Speaker
Description
In lattice QCD, the trace of the inverse of the discretized Dirac operator appears in the disconnected fermion loop contribution to an observable. As simulation methods get more and more precise, these contributions become increasingly important. Hence, we consider here the problem of computing the trace $\mathrm{tr}( D^{-1} )$, with $D$ the Dirac operator.
The Hutchinson method, which is very frequently used to stochastically estimate the trace of the function of a matrix, approximates the trace as the average over estimates of the form $x^{H} D^{-1} x$, with the entries of the vector $x$ following a certain probability distribution. For $N$ samples, the accuracy is $\mathcal{O}(1/\sqrt{N})$.

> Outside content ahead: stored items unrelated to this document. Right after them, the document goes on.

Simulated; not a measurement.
{"formula": "BaZn3Al2", "space_group": "Cmcm", "property": "relaxed structure and formation energy", "method": {"name": "r²SCAN", "program": "dft", "known_error": "On alloys and other crystals with few anions or none in our tests, it missed measured formation enthalpies by 0.05 eV per atom and volumes by 1.5% on average. Its competing phases and elements may have used one too. Put on one zero, their energies agreed within 0.13 meV per atom in nine of ten, but about one magnetic run in fifty ended in another state."}, "notes": ["A learned potential took the relaxation's first steps, and DFT finished it. No distortion of lower symmetry was looked for, except any that an order of spins or orbitals brings, so the crystal may be unstable against one.", "The hull is built from a list of measured and predicted phases of these elements, in the same method. Most of those were relaxed by a learned potential and then loosely by DFT, which in a few left the potential's cell as it was.", "The states at the Fermi level are averaged over about 0.1 eV.", "A label such as Zn1 counts that element's sites, in the structure's order.", "The formation energy is relative to bcc Ba, hcp Zn and fcc Al.", "Our list of phases has no other structure of this formula, so none was compared."], "values": {"formation_energy_eV_per_atom": -0.248, "energy_above_hull_meV_per_atom": 23, "cohesive_energy_eV_per_atom": 2.52, "band_gap_eV": 0.0, "states_at_fermi_level_per_eV_per_atom": 0.28, "unenhanced_sommerfeld_coefficient_mJ_per_K2_per_mol_of_atoms": 0.67, "density_g_per_cm3": 5.23, "volume_Å3_per_atom": 20.49, "magnetic_order": "none", "dimensions_of_bonding": 3, "is_polar": false, "nearest_neighbours_Å": {"Zn–Zn": 2.58, "Zn–Al": 2.59, "Ba–Zn": 3.43}, "neighbours": {"Ba": "11 Zn at 3.43 to 3.79 Å, 8 Al (4 at 3.73 and 4 at 3.82 Å) and 2 Ba at 3.86 Å", "Zn1": "4 Zn (2 at 2.58 and 2 at 3.07 Å), 4 Al at 2.69 Å and 3 Ba (2 at 3.45 and 1 at 3.51 Å)", "Zn2": "3 Zn (1 at 2.58 and 2 at 3.09 Å), 4 Al (2 at 2.59 and 2 at 2.70 Å) and 4 Ba (2 at 3.43, 1 at 3.52 and 1 at 3.79 Å)", "Al": "6 Zn (2 at 2.59, 2 at 2.69 and 2 at 2.70 Å), 2 Al at 2.73 Å and 4 Ba (2 at 3.73 and 2 at 3.82 Å)"}, "lowest_mixture_of_other_formulas": [{"formula": "BaZnAl3", "space_group": "I4mm", "share_of_atoms": 0.513, "formation_energy_eV_per_atom": -0.29, "structure_is_by_analogy": true}, {"formula": "Ba2Zn9Al", "space_group": "C2", "share_of_atoms": 0.308, "formation_energy_eV_per_atom": -0.272, "structure_is_from": "our own calculations"}, {"formula": "BaZn13", "space_group": "Fm-3c", "share_of_atoms": 0.179, "formation_energy_eV_per_atom": -0.216, "structure_is_from": "the Materials Project"}], "energy_above_that_mixture_meV_per_atom": 23}, "structure": {"cell": {"a": 10.789, "b": 8.34, "c": 5.466}, "sites": [["Ba", "4c", 0, 0.163, 0.25], ["Zn", "4c", 0, 0.584, 0.25], ["Zn", "8g", 0.1863, 0.7778, 0.25], ["Al", "8e", 0.2956, 0, 0]], "relaxed_in": "r²SCAN", "before_relaxation": {"source": "a calculated one from the Alexandria database", "space_group": "Cmcm", "cell": {"a": 10.783, "b": 8.461, "c": 5.593}, "sites": [["Ba", "4c", 0, 0.1691, 0.25], ["Zn", "4c", 0, 0.5808, 0.25], ["Zn", "8g", 0.1833, 0.7806, 0.25], ["Al", "8e", 0.2948, 0, 0]]}}, "notes_on_the_results": {"notes": ["The relaxed crystal is itself among the listed phases, one from Alexandria.", "No lower state came from starting with parallel spins.", "Its electrons could fill whole bands, but these overlap the next by at least 0.73 eV."]}, "run_times": {"relaxation_and_ground_state": ["The learned potential PET-MAD, first guess at the structure, which DFT may not use (12 atoms): 12 s on 4 vCPUs (AMD EPYC).", "r²SCAN single point, 5 runs (12 atoms): from 12 s (360 k-points) to 25 s (175 k-points, spin-polarised, light settings) on 4 vCPUs, summing to 83 s.", "r²SCAN relaxation (12 atoms, 180 k-points, 5 steps): 12 s on 4 vCPUs (AMD EPYC 9R45).", "r²SCAN relaxation (12 atoms, 360 k-points, 3 steps): 7 s on 16 vCPUs (AMD EPYC).", "r²SCAN single point with band energies (12 atoms, 192 k-points, bands at 171 k-points): 49 s on 4 vCPUs (Intel Xeon Platinum 8488C).", "Together these used 12 vCPU-minutes."]}}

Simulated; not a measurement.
{"series": "SiIOCH3* → CH3O* + SiI*, on the clean faces of conductors", "what_changes": "the face", "about": "These values are gathered from the members' own records, and the series may have further members that aren't given here. A pair of members is compared in the methods that have both. The methods disagree on it if two put it in opposite orders, each by more than any stated margin, and it's otherwise too close to tell if one is within that margin. Signs are counted likewise. A percentage is null where the mean size is within the margin. Agreement between methods doesn't show that they're right.", "quantities": [{"quantity": "the reaction's energy, in eV", "methods_and_checks": ["Plane-wave PAW DFT. rev-vdW-DF2 made the structures and vibrations, from starts that learned potentials proposed, and r²SCAN+rVV10, optB88-vdW and RPBE are single points on those structures. optB88-vdW is close kin to rev-vdW-DF2, so their agreement shows little, and RPBE has no dispersion, so it binds large fragments too weakly. A star marks what is adsorbed. Each fragment is alone in its cell on a clean face, where a film that grows is crowded and rough. Energies are electronic, with no zero-point energy unless they say so. Against 9 binding energies of H, O and small molecules on Ru, Rh and Ir, derived from measurements, the mean absolute error was 0.33 eV (29% of the mean size) in rev-vdW-DF2, 0.49 (43%) in r²SCAN+rVV10, 0.33 (29%) in optB88-vdW and 0.29 (25%) in RPBE. In rev-vdW-DF2, all of them were too strong. RPBE's error is mostly that of NH₃ and two alkanes, which it binds too weakly or not at all. In rev-vdW-DF2, 7 differences between them of over 0.2 eV (0.61 on average) were 25% off, and 100% had the right sign. So rev-vdW-DF2 missed our pass mark (0.2 eV and 25%, with differences under 50% off and 85% right in sign). Trends between faces are barely tested. No measured case had a halogen, a precursor or a large ligand, or was on Mo or a compound."], "members": [{"member": "NbSi₂(10-12)", "note": "SiIOCH3* moves an atom of the slab by 1.08 Å, so it doesn't simply lie on the face as that was cut. SiI* has a pose 0.26 eV lower in rev-vdW-DF2 that counts as broken, though its Si–I distance is only 3.29 Å, so its energy depends on where a bond is taken to end.", "rev-vdW-DF2": -0.71, "r²SCAN+rVV10": -0.83, "optB88-vdW": -0.64, "RPBE": -0.84}, {"member": "TaSi₂(10-12)", "note": "SiIOCH3* has a pose 0.47 eV lower in rev-vdW-DF2 that counts as broken, though its Si–I distance is only 3.41 Å, so its energy depends on where a bond is taken to end.", "rev-vdW-DF2": -0.53, "r²SCAN+rVV10": -0.64, "optB88-vdW": -0.53, "RPBE": -0.59}], "agreement": {"margin": 0.05, "all methods but RPBE": {"on_each_member's_sign": {"agree": 2, "disagree": 0}, "on_each_pair's_order": {"agree": 1, "disagree": 0}}, "all methods": {"on_each_member's_sign": {"agree": 2, "disagree": 0}, "on_each_pair's_order": {"agree": 1, "disagree": 0}}, "r²SCAN+rVV10 against rev-vdW-DF2": {"on_each_member's_sign": {"agree": 2, "disagree": 0}, "on_each_pair's_order": {"agree": 1, "disagree": 0}, "mean_difference": -0.115, "mean_absolute_difference_as_percent_of_the_mean_size": 18.5, "mean_absolute_difference_in_changes_between_members_as_percent_of_their_mean_size": 5.6}, "optB88-vdW against rev-vdW-DF2": {"on_each_member's_sign": {"agree": 2, "disagree": 0}, "on_each_pair's_order": {"agree": 1, "disagree": 0}, "mean_difference": 0.035, "mean_absolute_difference_as_percent_of_the_mean_size": 5.6, "mean_absolute_difference_in_changes_between_members_as_percent_of_their_mean_size": 38.9}, "RPBE against rev-vdW-DF2": {"on_each_member's_sign": {"agree": 2, "disagree": 0}, "on_each_pair's_order": {"agree": 1, "disagree": 0}, "mean_difference": -0.095, "mean_absolute_difference_as_percent_of_the_mean_size": 15.3, "mean_absolute_difference_in_changes_between_members_as_percent_of_their_mean_size": 38.9}}}, {"quantity": "the barrier, as the rise from the reactants to the highest of them, the top and the products, in eV", "methods_and_checks": ["Plane-wave PAW DFT. rev-vdW-DF2 made the structures and vibrations, from starts that learned potentials proposed, and r²SCAN+rVV10, optB88-vdW and RPBE are single points on those structures. optB88-vdW is close kin to rev-vdW-DF2, so their agreement shows little, and RPBE has no dispersion, so it binds large fragments too weakly. A star marks what is adsorbed. Each fragment is alone in its cell on a clean face, where a film that grows is crowded and rough. Energies are electronic, with no zero-point energy unless they say so. Against 15 barriers of small molecules on Ru, Rh, Ir and NiAl, derived from measurements (three are those of functionals that match molecular beams, one of them RPBE), the mean absolute error was 0.41 eV (46% of the mean size) in rev-vdW-DF2, 0.50 (55%) in r²SCAN+rVV10, 0.35 (39%) in optB88-vdW and 0.16 (18%) in RPBE. On average rev-vdW-DF2 put the 7 from the gas 0.56 eV (77%) too low, the 5 splittings on the surface 0.29 eV (31%) too low and the 3 recombinations 0.28 eV (22%) too high. In rev-vdW-DF2, 29 differences between them of over 0.2 eV (0.87 on average) were 58% off, and 86% had the right sign. So rev-vdW-DF2 missed our pass mark (0.2 eV and 25%, with differences under 50% off and 85% right in sign). RPBE met it. Trends between faces are barely tested. No measured case had a halogen, a precursor or a large ligand, or was on Mo or a silicide."], "members": [{"member": "NbSi₂(10-12)", "note": "SiIOCH3* moves an atom of the slab by 1.08 Å, so it doesn't simply lie on the face as that was cut. SiI* has a pose 0.26 eV lower in rev-vdW-DF2 that counts as broken, though its Si–I distance is only 3.29 Å, so its energy depends on where a bond is taken to end. The minimum just after the top is shallow, and lies 0.64 eV above the products apart. The way on from there wasn't followed, so the barrier may be too low.", "rev-vdW-DF2": 0.04, "r²SCAN+rVV10": 0.06, "optB88-vdW": 0.12, "RPBE": 0.02}, {"member": "TaSi₂(10-12)", "note": "SiIOCH3* has a pose 0.47 eV lower in rev-vdW-DF2 that counts as broken, though its Si–I distance is only 3.41 Å, so its energy depends on where a bond is taken to end.", "rev-vdW-DF2": 0.03, "r²SCAN+rVV10": 0.04, "optB88-vdW": 0.02, "RPBE": 0.0}], "agreement": {"margin": 0.05, "all methods but RPBE": {"on_each_member's_sign": {"agree": 0, "disagree": 0, "too_close_to_tell": 2}, "on_each_pair's_order": {"agree": 0, "disagree": 0, "too_close_to_tell": 1}}, "all methods": {"on_each_member's_sign": {"agree": 0, "disagree": 0, "too_close_to_tell": 2}, "on_each_pair's_order": {"agree": 0, "disagree": 0, "too_close_to_tell": 1}}, "r²SCAN+rVV10 against rev-vdW-DF2": {"on_each_member's_sign": {"agree": 0, "disagree": 0, "too_close_to_tell": 2}, "on_each_pair's_order": {"agree": 0, "disagree": 0, "too_close_to_tell": 1}, "mean_difference": 0.015, "mean_absolute_difference_as_percent_of_the_mean_size": null, "mean_absolute_difference_in_changes_between_members_as_percent_of_their_mean_size": null}, "optB88-vdW against rev-vdW-DF2": {"on_each_member's_sign": {"agree": 0, "disagree": 0, "too_close_to_tell": 2}, "on_each_pair's_order": {"agree": 0, "disagree": 0, "too_close_to_tell": 1}, "mean_difference": 0.035, "mean_absolute_difference_as_percent_of_the_mean_size": null, "mean_absolute_difference_in_changes_between_members_as_percent_of_their_mean_size": null}, "RPBE against rev-vdW-DF2": {"on_each_member's_sign": {"agree": 0, "disagree": 0, "too_close_to_tell": 2}, "on_each_pair's_order": {"agree": 0, "disagree": 0, "too_close_to_tell": 1}, "mean_difference": -0.025, "mean_absolute_difference_as_percent_of_the_mean_size": null, "mean_absolute_difference_in_changes_between_members_as_percent_of_their_mean_size": null}}}]}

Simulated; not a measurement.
{"formula": "HfCuAl", "space_group": "P-62m", "property": "optical response and colour of a metal", "method": {"name": "r²SCAN", "program": "dft", "known_error": "In our tests on 21 metals, its reflectance near 633 nm missed the measured one by 4 percentage points in the median, but by 19 to 28 in copper, TiN and AuAl₂, and in an earlier test by 38 in VN."}, "notes": ["The spectrum is that of independent particles, without local fields or spin–orbit coupling. The free electrons' damping isn't calculated, but taken as 0.1 eV. The transitions between bands are smeared by 0.1 eV, and their lifetimes, which would smooth peaks and dips, are left out.", "A reflectance is a flat surface's at normal incidence, and the colour is that of its mirror reflection in daylight. They and ε are means over polarisations. The film is free-standing and has that mean ε, and the sunlight is AM1.5G. The sphere is far smaller than the wavelength, and a value for a range is a mean over photon energy. The dip is the lowest clear local minimum from 390 to 750 nm, and its place is only rough.", "r²SCAN puts the filled d bands of Cu too high, so any transitions from them begin too low, in a true metal by some tenths of an eV.", "The lowest plasmon is taken as the first energy at which ε₁ rises through zero with an ε₂ under 2, or under 5 if that zero is sharp. The strongest peak of energy loss can lie far higher. Over 8 eV ε₁ often grazes zero, so the plasmon can be many eV wide, and another zero could have counted. Its energy hasn't been tested against measurement."], "values": {"unscreened_plasma_energy_of_free_electrons_eV": 2.17, "least_unscreened_plasma_energy_over_polarisations_eV": 2.09, "polarisation_of_plasmon_and_onset": "none, as they are those of the mean ε", "lowest_plasmon_eV": 15.9, "interband_onset_eV": null, "reflectance_percent": {"450 nm": 58, "550 nm": 55, "633 nm": 53, "650 nm": 54}, "permittivity_at_633_nm": {"ε1": 2.9, "ε2": 22}, "dip_in_reflectance": {"wavelength_nm": 610, "reflectance_percent": 53}, "interband_ε2": {"0.5 eV": 43, "0.75 eV": 45, "1 eV": 47, "1.25 eV": 38, "1.5 eV": 30, "2 eV": 22, "3 eV": 13, "5 eV": 9.2}, "colour_CIELAB": {"L*": 79, "a*": -1, "b*": -2, "C*": 2}, "sunlight_absorbed_by_an_opaque_piece_percent": 42, "daylight_through_a_10_nm_film_percent": 19, "width_of_hyperbolic_range_eV": 0.0, "absorption_of_a_small_sphere_in_water_um2_per_um3": {"400 to 700 nm": 14, "700 to 1350 nm": 4.2}, "mean_interband_ε2_from_800_to_2500_nm": 41}, "structure": {"cell": {"a": 6.495, "c": 3.954}, "sites": [["Hf", "3f", 0.42, 0, 0], ["Cu", "1a", 0, 0, 0], ["Cu", "2d", "1/3", "2/3", 0.5], ["Al", "3g", 0.7536, 0, 0.5]], "relaxed_in": "r²SCAN", "starting_structure": "a calculated one from the Alexandria database"}, "ground_state": {"method": "r²SCAN", "program": "dft", "energy_above_hull_meV_per_atom": 0, "magnetic_order": "none"}, "notes_on_the_results": {"notes": ["The free electrons' plasma energy is 2.17 eV (2.1 across c and 2.3 along c). The mean ε₁ first rises through zero at 0.23 eV, but with an ε₂ of 93 that is too damped to count as a plasmon. The lowest zero that is sharp, or has little loss, is the plasmon at 15.90 eV.", "Up to 8 eV, the mean ε₂ of the transitions between bands has a local peak of 11 at 5.7 eV. It is already over 1 at 0.3 eV, the lowest energy that is looked at, so no onset is given. A clear window, in which it stays under 1 just above the plasmon, is looked for only where the plasmon lies under 5 eV.", "At 633 nm, depending on the polarisation, it reflects 54% across c and 51% along c, a contrast of 3 points.", "The absorption of a small sphere of it in water has no strong, clear peak between 0.5 and 5 eV, but rises to 47 μm² per μm³ by 5 eV. The sphere's plasmon needs ε₁ near −3.5 and a small ε₂.", "From 3.63 eV to 4.43 eV, ε₁ is negative for one polarisation and positive for another, and that is the widest of several such stretches. But to count as hyperbolic it has to be larger in size than ε₂ in both, and no such range is 0.05 eV wide. Within that stretch it comes nearest at 3.78 eV, where ε is −1.8 + 9.2i across c and 1.5 + 7.5i along c."]}, "run_times": {"this_property": ["r²SCAN single point with independent-particle optics (9 atoms, 539 k-points, 132 bands, k·p interpolation between the k-points): 84 s on 4 vCPUs (AMD EPYC)."]}}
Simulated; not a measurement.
{"formula": "Y2BiWO8", "space_group": "Cmmm", "property": "optical response and colour of a metal", "method": {"name": "r²SCAN", "program": "dft", "known_error": "In our tests on 21 metals, its reflectance near 633 nm missed the measured one by 4 percentage points in the median, but by 19 to 28 in copper, TiN and AuAl₂, and in an earlier test by 38 in VN."}, "notes": ["The spectrum is that of independent particles, without local fields or spin–orbit coupling. The free electrons' damping isn't calculated, but taken as 0.1 eV. The transitions between bands are smeared by 0.1 eV, and their lifetimes, which would smooth peaks and dips, are left out.", "A reflectance is a flat surface's at normal incidence, and the colour is that of its mirror reflection in daylight. They and ε are means over polarisations. The film is free-standing and has that mean ε, and the sunlight is AM1.5G. The sphere is far smaller than the wavelength, and a value for a range is a mean over photon energy. The dip is the lowest clear local minimum from 390 to 750 nm, and its place is only rough.", "The lowest plasmon is taken as the first energy at which ε₁ rises through zero with an ε₂ under 2, or under 5 if that zero is sharp. The strongest peak of energy loss can lie far higher."], "values": {"unscreened_plasma_energy_of_free_electrons_eV": 2.46, "least_unscreened_plasma_energy_over_polarisations_eV": 0.17, "polarisation_of_plasmon_and_onset": "along c", "lowest_plasmon_eV": 1.36, "interband_onset_eV": 1.64, "width_of_clear_window_above_plasmon_eV": 0.28, "reflectance_percent": {"450 nm": 14, "550 nm": 17, "633 nm": 15, "650 nm": 15}, "permittivity_at_633_nm": {"ε1": 4.7, "ε2": 1.4}, "dip_in_reflectance": {"wavelength_nm": 410, "reflectance_percent": 14}, "interband_ε2": {"0.5 eV": 0.0, "0.75 eV": 0.0, "1 eV": 0.03, "1.25 eV": 0.12, "1.5 eV": 0.35, "2 eV": 1.3, "3 eV": 1.2, "5 eV": 6.8}, "colour_CIELAB": {"L*": 48, "a*": -5, "b*": 4, "C*": 7}, "sunlight_absorbed_by_an_opaque_piece_percent": 77, "daylight_through_a_10_nm_film_percent": 78, "width_of_hyperbolic_range_eV": 0.99, "absorption_of_a_small_sphere_in_water_um2_per_um3": {"400 to 700 nm": 7.0, "700 to 1350 nm": 8.4}, "mean_interband_ε2_from_800_to_2500_nm": 0.09}, "structure": {"cell": {"a": 6.952, "b": 7.158, "c": 6.751}, "sites": [["Y", "4k", 0, 0, 0.2575], ["Bi", "2b", 0.5, 0, 0], ["W", "2c", 0.5, 0, 0.5], ["O", "4g", 0.1944, 0, 0], ["O", "4h", 0.2252, 0, 0.5], ["O", "8n", 0, 0.3185, 0.2854]], "relaxed_in": "r²SCAN", "starting_structure": "a calculated one from the Alexandria database"}, "ground_state": {"method": "r²SCAN", "program": "dft", "energy_above_hull_meV_per_atom": 131, "magnetic_order": "none"}, "notes_on_the_results": {"notes": ["The free electrons' plasma energy is 2.46 eV (2.3 along a, 0.2 along b and 3.6 along c). The plasmon is given for light polarised along c, where the crystal conducts best. With the transitions between bands, the lowest plasmon lies at 1.36 eV, where that polarisation's ε₁ rises through zero and ε₂, with the free electrons' part, is 0.85. By axis, the lowest plasmons are: 0.93 eV along a, none under 8 eV along b and 1.36 eV along c.", "Up to 8 eV, the mean ε₂ of the transitions between bands has local peaks of 2.6 at 2.4 eV and 8.3 at 4.8 eV. For light polarised along c, the ε₂ of the transitions between bands first reaches 1 at 1.64 eV. It stays under 1 from the plasmon up to 1.64 eV, which is a clear window of 0.28 eV.", "Between 0.5 and 5 eV, a small sphere of it in water absorbs with its most prominent peak at 1.13 eV, where its cross-section for each volume is 39 μm² per μm³ and ε is −3.4 + 1.0i for the polarisation that absorbs most. The sphere's plasmon needs ε₁ near −3.5 and a small ε₂.", "From 0.3 eV, the lowest energy that is looked at, to 1.29 eV the crystal is hyperbolic: ε₁ is negative for one polarisation and positive for another, and in both larger in size than ε₂. The loss matters least at 0.81 eV, where ε is −1.9 + 0.97i along a, 4.5 + 0.01i along b and −13 + 2.4i along c. Its upper end is set by the negative ε₁, and just beyond it ε is −0.78 + 0.87i along c.", "The remaining notes are on the crystal's structure and ground state.", "The ground state's Fermi level lies about 0.9 eV below a gap of about 1.2 eV, with 1 hole between them for every 12 atoms."]}, "run_times": {"this_property": ["r²SCAN single point with independent-particle optics (12 atoms, 392 k-points, 196-point k-mesh for the optics, 118 bands, k·p interpolation between the k-points): 94 s on 4 vCPUs (AMD EPYC)."]}}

In recent work, we have introduced multigrid multilevel Monte Carlo: having a multigrid hierarchy with operators $A_{\ell}$, $P_{\ell}$ and $R_{\ell}$, for level $\ell$, we can rewrite the trace in the form $\mathrm{tr}(A_{0})^{-1} = \sum_{\ell=0}^{L-1} \mathrm{tr}(A_{\ell}^{-1} - P_{\ell+1}A_{\ell+1}^{-1}R_{\ell+1})+\mathrm{tr}(A_{L}^{-1})$ (this reduced expression is in the special case when $R_{\ell}P_{\ell} = I$). We have seen significant reductions in the variance and the total work with respect to exactly-deflated Hutchinson.
In this talk, we explore the use of exact deflation in combination with the multigrid multilevel Monte Carlo method, and demonstrate how this leads to both algorithmic and computational gains.